Some entries follow. Reproduce exactly the lines starting at the one with "remark: this method missed its lab check; sensitive" and stopping after the one with "ionization energy from".
*** DATA TO EXAMINE ***
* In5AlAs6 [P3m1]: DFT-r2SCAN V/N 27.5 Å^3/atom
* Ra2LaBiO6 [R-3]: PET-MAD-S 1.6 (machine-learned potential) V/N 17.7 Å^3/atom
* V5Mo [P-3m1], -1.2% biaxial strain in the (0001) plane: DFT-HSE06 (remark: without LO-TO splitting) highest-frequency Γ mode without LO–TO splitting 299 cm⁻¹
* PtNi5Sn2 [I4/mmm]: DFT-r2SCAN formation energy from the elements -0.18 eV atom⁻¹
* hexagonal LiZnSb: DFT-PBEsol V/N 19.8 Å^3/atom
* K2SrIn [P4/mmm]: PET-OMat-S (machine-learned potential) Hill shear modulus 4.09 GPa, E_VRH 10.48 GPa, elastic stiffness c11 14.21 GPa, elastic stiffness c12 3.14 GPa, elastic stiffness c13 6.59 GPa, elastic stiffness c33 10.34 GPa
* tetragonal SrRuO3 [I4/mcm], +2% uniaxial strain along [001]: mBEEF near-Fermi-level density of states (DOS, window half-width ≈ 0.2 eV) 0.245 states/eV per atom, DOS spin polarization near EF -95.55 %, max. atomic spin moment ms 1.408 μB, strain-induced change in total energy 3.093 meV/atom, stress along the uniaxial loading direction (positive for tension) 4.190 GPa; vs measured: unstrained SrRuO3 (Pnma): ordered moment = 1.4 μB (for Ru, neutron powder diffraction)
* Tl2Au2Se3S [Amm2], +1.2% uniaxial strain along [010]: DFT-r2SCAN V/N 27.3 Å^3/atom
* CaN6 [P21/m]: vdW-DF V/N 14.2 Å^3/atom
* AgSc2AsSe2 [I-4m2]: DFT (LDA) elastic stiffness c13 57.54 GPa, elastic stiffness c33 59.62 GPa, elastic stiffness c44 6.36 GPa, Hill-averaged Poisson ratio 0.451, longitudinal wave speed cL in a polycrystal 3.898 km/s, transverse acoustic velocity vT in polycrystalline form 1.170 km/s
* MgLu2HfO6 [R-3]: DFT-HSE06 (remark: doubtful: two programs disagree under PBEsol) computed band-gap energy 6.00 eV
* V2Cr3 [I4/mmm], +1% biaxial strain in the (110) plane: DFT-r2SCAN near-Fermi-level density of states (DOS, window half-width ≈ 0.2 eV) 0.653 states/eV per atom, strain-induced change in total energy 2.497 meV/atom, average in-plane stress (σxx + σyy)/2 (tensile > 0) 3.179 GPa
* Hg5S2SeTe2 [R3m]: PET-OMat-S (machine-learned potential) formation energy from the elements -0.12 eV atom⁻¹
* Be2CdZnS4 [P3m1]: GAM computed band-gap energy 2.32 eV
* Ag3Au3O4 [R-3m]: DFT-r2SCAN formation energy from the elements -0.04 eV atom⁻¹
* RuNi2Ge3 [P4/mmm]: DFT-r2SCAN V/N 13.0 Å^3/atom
***
*** DATA TO EXAMINE ***
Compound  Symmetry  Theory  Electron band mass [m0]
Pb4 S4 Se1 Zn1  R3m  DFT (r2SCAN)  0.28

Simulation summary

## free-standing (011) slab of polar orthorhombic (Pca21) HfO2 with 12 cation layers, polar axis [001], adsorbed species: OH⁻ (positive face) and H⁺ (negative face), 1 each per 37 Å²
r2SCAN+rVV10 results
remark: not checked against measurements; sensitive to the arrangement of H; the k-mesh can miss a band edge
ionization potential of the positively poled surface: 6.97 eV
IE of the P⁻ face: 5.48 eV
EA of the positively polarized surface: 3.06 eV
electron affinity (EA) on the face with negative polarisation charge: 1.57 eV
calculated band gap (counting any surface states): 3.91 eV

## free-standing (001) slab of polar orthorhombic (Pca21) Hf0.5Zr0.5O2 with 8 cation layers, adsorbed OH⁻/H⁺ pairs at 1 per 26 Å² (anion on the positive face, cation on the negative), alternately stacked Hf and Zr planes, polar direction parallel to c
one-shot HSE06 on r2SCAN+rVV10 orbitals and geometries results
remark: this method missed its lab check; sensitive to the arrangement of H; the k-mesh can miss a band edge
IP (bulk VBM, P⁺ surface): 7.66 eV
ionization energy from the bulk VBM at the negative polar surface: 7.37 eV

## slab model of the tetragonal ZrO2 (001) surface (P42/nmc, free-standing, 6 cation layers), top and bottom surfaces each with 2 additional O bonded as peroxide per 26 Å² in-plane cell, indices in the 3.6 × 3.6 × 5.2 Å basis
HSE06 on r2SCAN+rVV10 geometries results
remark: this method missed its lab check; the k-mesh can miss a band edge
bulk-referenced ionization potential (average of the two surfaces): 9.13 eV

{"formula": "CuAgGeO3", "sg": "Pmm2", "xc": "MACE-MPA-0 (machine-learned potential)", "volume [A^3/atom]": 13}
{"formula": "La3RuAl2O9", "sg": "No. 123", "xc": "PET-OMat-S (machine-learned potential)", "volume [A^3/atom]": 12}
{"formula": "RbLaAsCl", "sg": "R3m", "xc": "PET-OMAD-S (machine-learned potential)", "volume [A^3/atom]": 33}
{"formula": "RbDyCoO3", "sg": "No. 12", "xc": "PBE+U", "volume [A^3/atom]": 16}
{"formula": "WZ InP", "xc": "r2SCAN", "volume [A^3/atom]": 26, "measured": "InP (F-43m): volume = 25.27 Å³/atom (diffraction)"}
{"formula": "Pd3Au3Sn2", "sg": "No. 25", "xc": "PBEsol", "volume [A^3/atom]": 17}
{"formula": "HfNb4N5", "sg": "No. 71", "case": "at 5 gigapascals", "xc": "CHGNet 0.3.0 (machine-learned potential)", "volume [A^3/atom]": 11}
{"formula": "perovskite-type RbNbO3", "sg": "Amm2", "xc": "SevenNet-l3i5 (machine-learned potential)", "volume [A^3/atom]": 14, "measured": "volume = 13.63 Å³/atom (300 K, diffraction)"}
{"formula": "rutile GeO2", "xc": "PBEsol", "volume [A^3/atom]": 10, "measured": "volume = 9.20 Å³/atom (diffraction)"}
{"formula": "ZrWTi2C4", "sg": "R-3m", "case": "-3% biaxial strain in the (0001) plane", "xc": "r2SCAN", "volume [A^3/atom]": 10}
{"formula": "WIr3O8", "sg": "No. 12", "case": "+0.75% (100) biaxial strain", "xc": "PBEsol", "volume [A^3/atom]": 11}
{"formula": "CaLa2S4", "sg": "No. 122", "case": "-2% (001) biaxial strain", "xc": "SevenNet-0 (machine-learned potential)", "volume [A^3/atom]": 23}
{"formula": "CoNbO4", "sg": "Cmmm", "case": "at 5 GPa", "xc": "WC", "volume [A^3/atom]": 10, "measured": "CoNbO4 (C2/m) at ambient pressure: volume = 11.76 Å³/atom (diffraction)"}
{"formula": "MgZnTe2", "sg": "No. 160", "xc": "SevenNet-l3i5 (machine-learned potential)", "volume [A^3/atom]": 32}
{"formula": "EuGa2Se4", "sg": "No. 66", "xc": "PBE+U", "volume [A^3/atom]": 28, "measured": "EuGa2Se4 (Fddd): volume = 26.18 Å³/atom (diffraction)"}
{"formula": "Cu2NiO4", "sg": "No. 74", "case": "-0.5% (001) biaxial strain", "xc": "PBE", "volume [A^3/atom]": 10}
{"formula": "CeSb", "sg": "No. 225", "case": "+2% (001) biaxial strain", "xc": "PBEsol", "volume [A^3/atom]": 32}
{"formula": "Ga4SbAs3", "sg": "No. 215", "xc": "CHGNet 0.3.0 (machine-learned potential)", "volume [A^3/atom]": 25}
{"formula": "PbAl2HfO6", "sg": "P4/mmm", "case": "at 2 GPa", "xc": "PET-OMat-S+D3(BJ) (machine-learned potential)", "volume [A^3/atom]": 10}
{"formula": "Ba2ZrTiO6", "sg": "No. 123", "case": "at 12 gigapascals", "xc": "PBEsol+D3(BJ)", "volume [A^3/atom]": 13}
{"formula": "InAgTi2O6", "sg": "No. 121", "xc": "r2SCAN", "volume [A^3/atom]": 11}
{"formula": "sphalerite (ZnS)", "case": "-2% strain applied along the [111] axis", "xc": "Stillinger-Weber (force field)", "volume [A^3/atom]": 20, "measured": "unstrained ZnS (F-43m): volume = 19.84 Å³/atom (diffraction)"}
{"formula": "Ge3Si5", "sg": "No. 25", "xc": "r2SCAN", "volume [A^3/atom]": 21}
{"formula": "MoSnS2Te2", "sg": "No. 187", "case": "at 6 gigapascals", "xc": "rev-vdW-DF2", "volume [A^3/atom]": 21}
***
*** DATA TO EXAMINE ***
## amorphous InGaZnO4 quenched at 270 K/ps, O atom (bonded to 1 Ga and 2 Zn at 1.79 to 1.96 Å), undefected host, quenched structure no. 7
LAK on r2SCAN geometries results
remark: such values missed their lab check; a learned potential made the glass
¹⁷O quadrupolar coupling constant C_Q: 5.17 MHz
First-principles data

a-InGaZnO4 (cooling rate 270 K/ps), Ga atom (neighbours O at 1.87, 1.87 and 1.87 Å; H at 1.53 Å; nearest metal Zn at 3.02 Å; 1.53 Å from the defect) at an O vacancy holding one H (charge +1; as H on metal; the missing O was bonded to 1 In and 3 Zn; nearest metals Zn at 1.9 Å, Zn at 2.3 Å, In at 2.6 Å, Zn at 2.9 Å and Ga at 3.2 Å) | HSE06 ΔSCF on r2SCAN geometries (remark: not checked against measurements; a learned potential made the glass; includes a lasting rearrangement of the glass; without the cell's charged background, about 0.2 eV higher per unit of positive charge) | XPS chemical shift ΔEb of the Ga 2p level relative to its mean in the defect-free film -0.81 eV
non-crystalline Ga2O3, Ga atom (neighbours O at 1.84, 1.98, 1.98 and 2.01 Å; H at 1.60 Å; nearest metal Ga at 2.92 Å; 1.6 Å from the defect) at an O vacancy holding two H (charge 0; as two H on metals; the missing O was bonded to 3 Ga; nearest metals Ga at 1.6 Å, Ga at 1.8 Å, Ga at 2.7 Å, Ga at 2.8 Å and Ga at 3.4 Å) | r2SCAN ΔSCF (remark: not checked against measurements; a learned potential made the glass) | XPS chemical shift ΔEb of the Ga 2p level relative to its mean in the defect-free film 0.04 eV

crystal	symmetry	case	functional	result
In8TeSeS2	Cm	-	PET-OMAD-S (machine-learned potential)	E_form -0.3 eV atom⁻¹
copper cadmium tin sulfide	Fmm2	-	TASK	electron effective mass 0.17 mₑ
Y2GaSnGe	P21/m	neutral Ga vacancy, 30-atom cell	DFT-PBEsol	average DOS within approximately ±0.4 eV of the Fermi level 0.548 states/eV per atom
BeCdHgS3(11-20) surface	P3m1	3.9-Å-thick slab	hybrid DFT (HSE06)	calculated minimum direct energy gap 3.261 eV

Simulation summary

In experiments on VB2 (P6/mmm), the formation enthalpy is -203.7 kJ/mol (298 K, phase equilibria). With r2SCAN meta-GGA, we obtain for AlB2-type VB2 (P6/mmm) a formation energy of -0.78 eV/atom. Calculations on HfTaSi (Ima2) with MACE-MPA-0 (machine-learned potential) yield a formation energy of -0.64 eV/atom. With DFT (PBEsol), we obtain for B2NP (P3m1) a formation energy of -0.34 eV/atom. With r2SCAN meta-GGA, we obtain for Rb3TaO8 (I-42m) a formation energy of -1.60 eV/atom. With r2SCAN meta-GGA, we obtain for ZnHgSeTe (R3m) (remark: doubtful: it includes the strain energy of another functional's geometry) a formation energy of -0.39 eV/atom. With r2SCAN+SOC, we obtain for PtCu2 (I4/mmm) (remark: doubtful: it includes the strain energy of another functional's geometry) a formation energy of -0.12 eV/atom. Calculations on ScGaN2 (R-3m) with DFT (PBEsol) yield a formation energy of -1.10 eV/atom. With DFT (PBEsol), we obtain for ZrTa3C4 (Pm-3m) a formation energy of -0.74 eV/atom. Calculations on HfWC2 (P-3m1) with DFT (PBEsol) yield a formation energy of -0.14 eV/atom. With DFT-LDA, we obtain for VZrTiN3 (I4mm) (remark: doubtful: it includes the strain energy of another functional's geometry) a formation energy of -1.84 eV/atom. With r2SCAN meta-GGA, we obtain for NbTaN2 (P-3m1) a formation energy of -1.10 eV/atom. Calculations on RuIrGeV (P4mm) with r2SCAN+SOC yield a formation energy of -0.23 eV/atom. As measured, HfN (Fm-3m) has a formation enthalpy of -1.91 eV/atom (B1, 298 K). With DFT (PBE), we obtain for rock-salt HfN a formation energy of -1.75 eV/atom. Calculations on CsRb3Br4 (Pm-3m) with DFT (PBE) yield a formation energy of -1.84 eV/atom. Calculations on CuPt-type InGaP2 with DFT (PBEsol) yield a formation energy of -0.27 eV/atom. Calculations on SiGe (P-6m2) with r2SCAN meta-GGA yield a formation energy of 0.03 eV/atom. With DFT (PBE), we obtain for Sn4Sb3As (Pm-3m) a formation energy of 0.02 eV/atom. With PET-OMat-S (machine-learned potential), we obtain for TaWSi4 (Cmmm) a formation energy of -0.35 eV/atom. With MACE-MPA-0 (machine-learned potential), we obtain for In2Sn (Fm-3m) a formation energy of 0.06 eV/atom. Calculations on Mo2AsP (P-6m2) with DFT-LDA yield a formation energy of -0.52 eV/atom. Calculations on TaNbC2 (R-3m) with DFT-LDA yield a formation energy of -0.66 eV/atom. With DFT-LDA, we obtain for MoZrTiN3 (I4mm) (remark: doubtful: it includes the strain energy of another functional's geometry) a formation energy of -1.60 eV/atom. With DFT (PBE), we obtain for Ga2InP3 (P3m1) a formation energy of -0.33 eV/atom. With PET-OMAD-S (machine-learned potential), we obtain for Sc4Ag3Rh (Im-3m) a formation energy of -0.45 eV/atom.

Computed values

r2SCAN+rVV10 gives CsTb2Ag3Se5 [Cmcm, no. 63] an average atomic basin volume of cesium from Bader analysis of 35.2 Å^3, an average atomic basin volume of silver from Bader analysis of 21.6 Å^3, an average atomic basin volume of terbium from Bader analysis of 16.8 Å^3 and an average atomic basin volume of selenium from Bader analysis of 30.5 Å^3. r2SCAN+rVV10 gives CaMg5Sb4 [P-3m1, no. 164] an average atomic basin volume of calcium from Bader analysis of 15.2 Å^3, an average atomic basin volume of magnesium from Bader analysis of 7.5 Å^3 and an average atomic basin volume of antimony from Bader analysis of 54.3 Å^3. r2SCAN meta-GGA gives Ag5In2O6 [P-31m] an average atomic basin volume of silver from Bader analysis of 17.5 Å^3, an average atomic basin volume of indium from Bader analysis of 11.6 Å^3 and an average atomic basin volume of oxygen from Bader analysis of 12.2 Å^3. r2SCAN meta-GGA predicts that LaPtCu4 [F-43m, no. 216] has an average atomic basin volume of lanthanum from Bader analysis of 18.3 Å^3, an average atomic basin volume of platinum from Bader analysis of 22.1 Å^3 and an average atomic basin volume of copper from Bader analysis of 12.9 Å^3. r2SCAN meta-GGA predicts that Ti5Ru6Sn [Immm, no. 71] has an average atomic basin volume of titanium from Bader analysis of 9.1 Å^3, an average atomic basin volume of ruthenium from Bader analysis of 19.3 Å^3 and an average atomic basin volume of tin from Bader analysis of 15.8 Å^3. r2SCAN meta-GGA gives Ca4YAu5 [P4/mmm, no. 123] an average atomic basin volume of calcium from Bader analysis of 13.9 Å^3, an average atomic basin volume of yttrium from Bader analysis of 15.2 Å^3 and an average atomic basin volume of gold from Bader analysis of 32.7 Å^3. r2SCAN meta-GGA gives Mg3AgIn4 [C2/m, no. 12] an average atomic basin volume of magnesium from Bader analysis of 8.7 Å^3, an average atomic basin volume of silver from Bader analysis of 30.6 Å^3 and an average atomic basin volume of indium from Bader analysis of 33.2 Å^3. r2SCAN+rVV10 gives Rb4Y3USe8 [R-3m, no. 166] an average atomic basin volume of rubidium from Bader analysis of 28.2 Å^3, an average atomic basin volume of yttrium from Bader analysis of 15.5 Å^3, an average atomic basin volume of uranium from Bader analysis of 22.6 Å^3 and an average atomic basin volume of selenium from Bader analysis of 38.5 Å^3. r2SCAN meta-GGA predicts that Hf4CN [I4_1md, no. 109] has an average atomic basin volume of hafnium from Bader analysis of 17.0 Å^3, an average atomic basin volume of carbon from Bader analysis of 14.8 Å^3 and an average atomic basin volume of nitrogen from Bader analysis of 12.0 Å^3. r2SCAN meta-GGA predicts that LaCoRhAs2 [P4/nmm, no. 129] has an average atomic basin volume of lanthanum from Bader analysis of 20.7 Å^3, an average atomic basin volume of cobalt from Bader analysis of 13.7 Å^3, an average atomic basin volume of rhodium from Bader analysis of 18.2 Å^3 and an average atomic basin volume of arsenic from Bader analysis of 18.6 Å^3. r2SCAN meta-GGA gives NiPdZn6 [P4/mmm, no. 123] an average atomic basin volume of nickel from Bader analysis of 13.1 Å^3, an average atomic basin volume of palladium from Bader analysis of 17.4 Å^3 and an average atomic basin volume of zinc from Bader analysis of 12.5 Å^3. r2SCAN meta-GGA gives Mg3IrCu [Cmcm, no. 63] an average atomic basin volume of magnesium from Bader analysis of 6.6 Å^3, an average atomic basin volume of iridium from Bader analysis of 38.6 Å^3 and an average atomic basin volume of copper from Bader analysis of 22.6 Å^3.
***
#### YOUR RESPONSE
remark: this method missed its lab check; sensitive to the arrangement of H; the k-mesh can miss a band edge
IP (bulk VBM, P⁺ surface): 7.66 eV
ionization energy from the bulk VBM at the negative polar surface: 7.37 eV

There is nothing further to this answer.